Is this saying that the reaction happens only with the 13C isotope,
typically 1% of the content?

Terry


No. When a two particle nuclear reaction occurs it typically involves creating an "excited nucleus" of combined mass. For example, ordinary fusion is not just a one step process. Excited helium is created as a middle step, denoted:

   D + D --> He*

The unstable He* can decay in one of three ways, releasing a gamma, a T and p, or an He3 and an n.
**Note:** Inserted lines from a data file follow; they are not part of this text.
# Simulated properties of K2Na5Li19Cu4Ag2Cl32, polymorph F2 (part 7 of 7)

The nominal charges in K2Na5Li19Cu4Ag2Cl32 are K +1, Na +1, Li +1, Cu +1, Ag +1 and Cl -1. A structure search gave the polymorphs and their orderings their names. “The learned potential” is the interatomic potential of that search. PET-MAD and PET-OMat are open learned potentials, and are named wherever they're used. These logs supplement a report on the compound, whose other calculations supply the inputs that aren't derived here.

F2-210, an ordering of polymorph F2, as relaxed in r²SCAN+rVV10 with no U, in fractional coordinates:
P1; a 9.771, b 10.372, c 13.228, α 67.9, β 78.3, γ 74.7
K 0.579 0.049 0.467
K 0.907 0.454 0.526
Na 0.196 0.700 0.394
Na 0.313 0.807 0.594
Na 0.165 0.192 0.400
Na 0.057 0.558 0.724
Na 0.185 0.682 0.914
Li 0.067 0.083 0.195
Li 0.692 0.200 0.148
Li 0.320 0.316 0.088
Li 0.434 0.453 0.263
Li 0.937 0.435 0.032
Li 0.068 0.560 0.204
Li 0.687 0.690 0.148
Li 0.316 0.817 0.089
Li 0.944 0.939 0.028
Li 0.558 0.064 0.969
Li 0.436 0.420 0.797
Li 0.559 0.562 0.970
Li 0.185 0.187 0.903
Li 0.802 0.807 0.859
Li 0.807 0.302 0.857
Li 0.667 0.659 0.689
Li 0.686 0.174 0.686
Li 0.431 0.932 0.798
Li 0.056 0.057 0.731
Cu 0.436 0.987 0.244
Cu 0.770 0.337 0.319
Cu 0.530 0.581 0.444
Cu 0.915 0.924 0.582
Ag 0.817 0.817 0.336
Ag 0.312 0.308 0.589
Cl 0.439 0.680 0.792
Cl 0.187 0.943 0.910
Cl 0.054 0.812 0.736
Cl 0.317 0.569 0.093
Cl 0.676 0.918 0.689
Cl 0.438 0.175 0.794
Cl 0.296 0.056 0.612
Cl 0.557 0.812 0.975
Cl 0.926 0.148 0.556
Cl 0.672 0.408 0.700
Cl 0.585 0.342 0.467
Cl 0.807 0.050 0.861
Cl 0.197 0.447 0.386
Cl 0.943 0.740 0.525
Cl 0.830 0.553 0.304
Cl 0.049 0.294 0.738
Cl 0.453 0.679 0.268
Cl 0.251 0.942 0.379
Cl 0.066 0.826 0.201
Cl 0.314 0.551 0.598
Cl 0.669 0.944 0.161
Cl 0.447 0.216 0.259
Cl 0.312 0.065 0.083
Cl 0.599 0.739 0.494
Cl 0.934 0.189 0.027
Cl 0.688 0.448 0.137
Cl 0.558 0.307 0.976
Cl 0.838 0.107 0.312
Cl 0.193 0.423 0.908
Cl 0.927 0.693 0.031
Cl 0.804 0.559 0.853
Cl 0.084 0.323 0.190
K has 6 Cl at 2.90–3.07 Å; Na has 6 Cl at 2.62–3.01 Å; Li has 5 or 6 Cl at 2.37–2.90 Å (uncounted ones from 2.98); Cu has 4 Cl at 2.24–2.62 Å; Ag has 6 Cl at 2.56–2.96 Å.
By those neighbours, no two K share an anion; the Na polyhedra share corners and edges with one another and form chains; the Li polyhedra share corners and edges with one another and form sheets; the Cu polyhedra share corners with one another and form isolated groups; no two Ag share an anion. All the bonds between cations and anions together form a three-dimensional network.

A calculation below may use another cell or other axes, or relax the structure again.

## Native point defects in polymorph F2 of K₂Na₅Li₁₉Cu₄Ag₂Cl₃₂

### The set-up

The host is state F2-210, which belongs to polymorph F2. Its space group is P1, with 64 atoms in its smallest cell. Only one of the polymorph's orderings was used, and it stands for orderings with 75% of the weight at 300 K.

Each defect is put in a supercell of 64 atoms, whose edges are 9.77, 10.37 and 13.23 Å and whose angles are 67.9°, 78.3° and 74.7°. A defect lies 9.77 Å from its nearest image. The supercell's vectors are the rows (1, 0, 0), (0, 1, 0) and (0, 0, 1) in the small cell's. The cell is held at the perfect crystal's size and shape, as suits a dilute defect, and all the atoms move, with no symmetry imposed.

The energies are from VASP in r²SCAN+rVV10, with plane waves to 330 eV and lighter PAW datasets than the crystal's own relaxation had, as is usual for supercells. The supercell has one k-point, (0.230, 0.270, −0.375), chosen so that the waves of the shortest lattice vectors are small there, which is meant to average a defect level's dispersion. A second point, (0.230, 0.353, 0.167), is used to measure the error of that choice. VASP's output for the small cell, with these settings, ended as follows.

```
       N       E                     dE             d eps       ncg     rms          rms(c)
...
DAV:   3    -0.455822351269E+03    0.11327E-01   -0.25185E-01  7131   0.422E+00    0.162E+00
DAV:   4    -0.455816932922E+03    0.54183E-02   -0.91676E-02  7194   0.200E+00    0.450E-01
DAV:   5    -0.455816825213E+03    0.10771E-03   -0.23615E-02  7365   0.734E-01    0.310E-01
DAV:   6    -0.455816350724E+03    0.47449E-03   -0.19868E-03  7383   0.197E-01    0.223E-01
DAV:   7    -0.455815656871E+03    0.69385E-03   -0.18607E-03  6852   0.160E-01    0.680E-02
DAV:   8    -0.455815465826E+03    0.19105E-03   -0.16213E-04  4827   0.127E-01    0.613E-02
DAV:   9    -0.455815408370E+03    0.57456E-04   -0.14381E-04  5565   0.465E-02    0.442E-02
DAV:  10    -0.455815381922E+03    0.26448E-04   -0.17710E-04  5862   0.462E-02
   1 F= -.45581538E+03 E0= -.45581538E+03  d E =-.463326E-12

  free  energy   TOTEN  =      -455.81538192 eV
  energy  without entropy=     -455.81538192  energy(sigma->0) =     -455.81538192
```

The perfect supercell's runs took 3 min of wall time on 16 CPU cores. VASP's last iterations for it, and its energy in eV, were these.

```
       N       E                     dE             d eps       ncg     rms          rms(c)
...
DAV:   4    -0.455835084123E+03    0.59265E-02   -0.10809E-01   560   0.200E+00    0.463E-01
DAV:   5    -0.455835465203E+03   -0.38108E-03   -0.31919E-02   544   0.977E-01    0.434E-01
DAV:   6    -0.455834838822E+03    0.62638E-03   -0.23280E-03   520   0.246E-01    0.348E-01
DAV:   7    -0.455833676366E+03    0.11625E-02   -0.37859E-03   528   0.184E-01    0.835E-02
DAV:   8    -0.455833274049E+03    0.40232E-03   -0.63754E-04   336   0.155E-01    0.126E-01
DAV:   9    -0.455833210172E+03    0.63877E-04   -0.26216E-04   248   0.794E-02
   1 F= -.45583321E+03 E0= -.45583321E+03  d E =-.182934E-38

  free  energy   TOTEN  =      -455.83321017 eV
  energy  without entropy=     -455.83321017  energy(sigma->0) =     -455.83321017
```

With the second sampling of k, which measures the error of the first, it gave this.

```
   1 F= -.45583189E+03 E0= -.45583189E+03  d E =-.250644E-11
```

Its levels round the gap, in eV, were these.

```
 k-point     1 :       0.2300    0.2700   -0.3750
  band No.  band energies     occupation
    174       2.2717      2.00000
    175       2.3136      2.00000
    176       2.4240      2.00000
    177       2.5465      2.00000
    178       2.6421      2.00000
    179       2.6633      2.00000
    180       5.4680      0.00000
    181       6.0750      0.00000
    182       6.6320      0.00000
    183       6.8756      0.00000
    184       6.9334      0.00000
    185       7.0664      0.00000
```

It printed this electrostatic potential at each atom, as an electron's energy in eV. Its atoms are Li 1 to 19, Na 20 to 24, Cl 25 to 56, K 57 to 58, Cu 59 to 62 and Ag 63 to 64.

```
       1 -29.2677       2 -29.2007       3 -29.0542       4 -29.1302       5 -29.3905
       6 -29.2402       7 -29.0985       8 -29.3225       9 -29.4332      10 -29.3187
      11 -29.2168      12 -29.2929      13 -29.1542      14 -29.2104      15 -29.0538
      16 -29.4218      17 -29.4928      18 -29.3537      19 -29.2332      20 -51.0745
      21 -51.2706      22 -51.2443      23 -51.1613      24 -50.9061      25 -96.2642
      26 -96.2155      27 -96.3404      28 -96.2105      29 -96.3237      30 -96.1957
      31 -96.3784      32 -96.1842      33 -96.3837      34 -95.9283      35 -96.5534
      36 -96.2129      37 -96.2065      38 -96.6564      39 -96.2128      40 -96.1118
      41 -96.2613      42 -96.2562      43 -96.3227      44 -96.4020      45 -96.6133
      46 -96.1775      47 -96.3340      48 -96.5412      49 -96.2041      50 -96.2897
      51 -96.1192      52 -96.2268      53 -96.1743      54 -96.1668      55 -96.2175
      56 -95.9841      57 -14.0233      58 -13.9933      59 -72.0143      60 -72.0125
      61 -72.0431      62 -72.2310      63 -80.1266      64 -80.0089
```

With these settings the largest force in the small cell was 0.086 eV/Å, so its atoms were relaxed again, which left 0.013 eV/Å on a 3×3×2 mesh. All the work on the small cell took 32 min of wall time on 60 CPU cores. The perfect supercell's energy is −455.8332 eV, or −7.1224 eV per atom, against −455.8154/64 = −7.1221 from the small cell on that mesh. Defects are compared with the perfect supercell, and the second sampling shows how much of that difference cancels.
# Simulated properties of Cs3K4Hg9Au2Cl27, polymorph F1 (part 1 of 5)

The nominal charges in Cs3K4Hg9Au2Cl27 are Cs +1, K +1, Hg +2, Au +1 and Cl -1. A structure search gave the polymorphs and their orderings their names. “The learned potential” is the interatomic potential of that search. PET-MAD and PET-OMat are open learned potentials, and are named wherever they're used. Our DFT code, like VASP, is a plane-wave DFT code. These logs supplement a report on the compound, whose other calculations supply the inputs that aren't derived here.

F1-1, one ordering of polymorph F1, as relaxed in r²SCAN+rVV10 with no U, in fractional coordinates:
P1; a 9.210, b 9.327, c 15.559, α 101.5, β 97.2, γ 92.1
Cs 0.130 0.401 0.781
Cs 0.596 0.719 0.344
Cs 0.442 0.281 0.484
K 0.711 0.122 0.194
K 0.784 0.490 0.050
K 0.017 0.995 0.929
K 0.269 0.828 0.635
Hg 0.645 0.421 0.783
Hg 0.228 0.994 0.203
Hg 0.409 0.745 0.025
Hg 0.312 0.389 0.099
Hg 0.877 0.062 0.563
Hg 0.095 0.718 0.337
Hg 0.952 0.433 0.477
Hg 0.487 0.120 0.912
Hg 0.775 0.700 0.644
Au 0.653 0.929 0.781
Au 0.073 0.206 0.335
Cl 0.921 0.739 0.496
Cl 0.357 0.065 0.058
Cl 0.220 0.388 0.306
Cl 0.734 0.364 0.378
Cl 0.990 0.963 0.125
Cl 0.814 0.116 0.769
Cl 0.459 0.046 0.292
Cl 0.833 0.569 0.874
Cl 0.289 0.848 0.434
Cl 0.448 0.275 0.701
Cl 0.896 0.587 0.246
Cl 0.809 0.387 0.623
Cl 0.539 0.646 0.563
Cl 0.628 0.997 0.534
Cl 0.079 0.338 0.015
Cl 0.127 0.120 0.595
Cl 0.550 0.411 0.178
Cl 0.000 0.767 0.736
Cl 0.272 0.690 0.181
Cl 0.496 0.745 0.800
Cl 0.463 0.426 0.942
Cl 0.178 0.710 0.941
Cl 0.261 0.061 0.818
Cl 0.923 0.019 0.359
Cl 0.726 0.144 0.996
Cl 0.181 0.491 0.566
Cl 0.644 0.786 0.103
Cs has 9 or 11 Cl at 3.36–3.99 Å; K has 7 or 8 Cl at 3.03–3.61 Å; Hg has 2 or 4 Cl at 2.30–2.83 Å (uncounted ones from 2.84); Au has 2 Cl at 2.29–2.30 Å.
By those neighbours, the Cs polyhedra share corners, edges and faces with one another and form sheets; the K polyhedra share corners and edges with one another and form sheets; no two Hg share an anion; no two Au share an anion. All the bonds between cations and anions together form a three-dimensional network.

F1-2, an ordering of polymorph F1, as relaxed in r²SCAN+rVV10 with no U, in fractional coordinates:
P1; a 9.213, b 9.313, c 15.596, α 101.4, β 97.3, γ 92.3
Cs 0.286 0.844 0.635
Cs 0.135 0.408 0.777
Cs 0.599 0.722 0.341
K 0.712 0.127 0.197
K 0.785 0.496 0.051
K 0.018 0.996 0.933
K 0.456 0.294 0.485
Hg 0.641 0.407 0.776
Hg 0.233 0.001 0.210
Hg 0.410 0.749 0.025
Hg 0.313 0.392 0.096
Hg 0.855 0.063 0.556
Hg 0.094 0.697 0.329
Hg 0.950 0.429 0.475
Hg 0.491 0.125 0.918
Hg 0.776 0.696 0.643
Au 0.655 0.924 0.787
Au 0.075 0.203 0.340
Cl 0.919 0.739 0.497
Cl 0.362 0.066 0.063
Cl 0.235 0.384 0.319
Cl 0.722 0.360 0.385
Cl 0.996 0.964 0.128
Cl 0.806 0.112 0.765
Cl 0.461 0.063 0.301
Cl 0.834 0.545 0.871
Cl 0.279 0.850 0.418
Cl 0.439 0.277 0.686
Cl 0.894 0.552 0.247
Cl 0.809 0.387 0.624
Cl 0.546 0.632 0.555
Cl 0.604 0.005 0.526
Cl 0.079 0.340 0.015
Cl 0.103 0.129 0.589
Cl 0.550 0.413 0.177
Cl 0.994 0.766 0.742
Cl 0.272 0.692 0.181
Cl 0.507 0.740 0.814
Cl 0.466 0.430 0.941
Cl 0.178 0.710 0.942
Cl 0.262 0.076 0.828
Cl 0.915 0.017 0.356
Cl 0.732 0.147 0.999
Cl 0.187 0.479 0.555
Cl 0.645 0.790 0.106
Cs has 9 or 11 Cl at 3.35–3.98 Å; K has 7 or 8 Cl at 3.02–3.63 Å; Hg has 2 or 4 Cl at 2.30–2.82 Å (uncounted ones from 2.85); Au has 2 Cl at 2.29–2.30 Å.
By those neighbours, the Cs polyhedra share corners, edges and faces with one another and form sheets; the K polyhedra share corners and edges with one another and form sheets; no two Hg share an anion; no two Au share an anion. All the bonds between cations and anions together form a three-dimensional network.

F1-4, an ordering of polymorph F1, as relaxed in r²SCAN+rVV10 with no U, in fractional coordinates:
P1; a 9.207, b 9.306, c 15.663, α 101.4, β 96.8, γ 92.8
Cs 0.730 0.143 0.199
Cs 0.129 0.401 0.780
Cs 0.603 0.728 0.344
K 0.786 0.498 0.049
K 0.014 0.987 0.925
K 0.266 0.823 0.632
K 0.461 0.304 0.493
Hg 0.632 0.429 0.781
Hg 0.232 0.998 0.209
Hg 0.403 0.746 0.025
Hg 0.310 0.390 0.093
Hg 0.865 0.064 0.563
Hg 0.100 0.693 0.335
Hg 0.954 0.432 0.482
Hg 0.487 0.118 0.909
Hg 0.779 0.698 0.644
Au 0.644 0.916 0.777
Au 0.091 0.209 0.347
Cl 0.922 0.738 0.499
Cl 0.364 0.068 0.060
Cl 0.243 0.395 0.323
Cl 0.724 0.373 0.394
Cl 0.003 0.950 0.121
Cl 0.804 0.101 0.760
Cl 0.448 0.064 0.308
Cl 0.828 0.567 0.872
Cl 0.288 0.830 0.433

I give an extended description of this process on pages 4-7 of:

http://www.mtaonline.net/~hheffner/CFnuclearReactions.pdf

here are the reactions:

D(D,p)T 4.03 MeV
D(D,n)He3 3.27 MeV
D(D,gamma)He4 23.9 MeV

The He* in hot fusion has 23.9 MeV of "fusion energy". If it fissions then those fissions require energy to break up the He*. The bond breaking energy to enable the D(D,p)T reaction is 23.9 MeV - 4.03 MeV = 19.87 MeV. Similarly the bond breaking energy to enable the D(D,n)He3 reaction is 23.9 MeV - 3.27 MeV = 20.63 MeV.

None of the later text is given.